▶ [Exercise objective] Below are entries; copy exactly the lines from the one with "When TlGaSSe (P4/mmm)" through the one with "When BeHg2 (Amm2)", both included, and leave out the rest.

▶ [Stored items]
--------

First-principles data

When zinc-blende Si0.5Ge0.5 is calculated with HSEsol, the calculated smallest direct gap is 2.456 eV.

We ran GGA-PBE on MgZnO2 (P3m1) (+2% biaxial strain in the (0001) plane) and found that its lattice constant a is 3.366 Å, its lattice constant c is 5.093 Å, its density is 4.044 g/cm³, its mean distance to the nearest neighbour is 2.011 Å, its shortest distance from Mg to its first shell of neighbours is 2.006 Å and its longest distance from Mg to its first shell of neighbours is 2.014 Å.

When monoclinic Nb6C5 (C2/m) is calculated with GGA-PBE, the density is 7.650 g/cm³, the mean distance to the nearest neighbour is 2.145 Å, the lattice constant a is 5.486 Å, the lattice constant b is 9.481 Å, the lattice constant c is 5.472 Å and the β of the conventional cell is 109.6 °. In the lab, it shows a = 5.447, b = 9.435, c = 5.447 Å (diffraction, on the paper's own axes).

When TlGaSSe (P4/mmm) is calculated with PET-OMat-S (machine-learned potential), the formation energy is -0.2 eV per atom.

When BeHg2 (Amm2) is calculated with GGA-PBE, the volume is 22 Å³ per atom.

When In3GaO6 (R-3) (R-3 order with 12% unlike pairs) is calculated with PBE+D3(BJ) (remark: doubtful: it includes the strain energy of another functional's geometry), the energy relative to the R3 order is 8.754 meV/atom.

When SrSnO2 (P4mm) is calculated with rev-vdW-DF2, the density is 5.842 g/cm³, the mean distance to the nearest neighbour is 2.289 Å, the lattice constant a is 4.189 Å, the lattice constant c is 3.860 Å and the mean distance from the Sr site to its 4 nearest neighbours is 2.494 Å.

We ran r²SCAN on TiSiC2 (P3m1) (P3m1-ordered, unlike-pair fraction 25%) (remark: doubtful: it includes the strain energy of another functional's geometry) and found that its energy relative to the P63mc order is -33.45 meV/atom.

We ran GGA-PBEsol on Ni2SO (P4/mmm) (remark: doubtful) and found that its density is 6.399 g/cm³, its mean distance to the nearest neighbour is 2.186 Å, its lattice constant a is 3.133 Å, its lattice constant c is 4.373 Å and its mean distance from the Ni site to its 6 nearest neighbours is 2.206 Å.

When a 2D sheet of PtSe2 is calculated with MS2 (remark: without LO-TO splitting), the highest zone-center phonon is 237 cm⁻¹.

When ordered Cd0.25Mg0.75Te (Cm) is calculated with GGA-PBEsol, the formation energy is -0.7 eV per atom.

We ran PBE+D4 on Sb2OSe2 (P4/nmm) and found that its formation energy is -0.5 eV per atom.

--------

▶ [Result of this exercise]
When TlGaSSe (P4/mmm) is calculated with PET-OMat-S (machine-learned potential), the formation energy is -0.2 eV per atom.

When BeHg2 (Amm2) is calculated with GGA-PBE, the volume is 22 Å³ per atom.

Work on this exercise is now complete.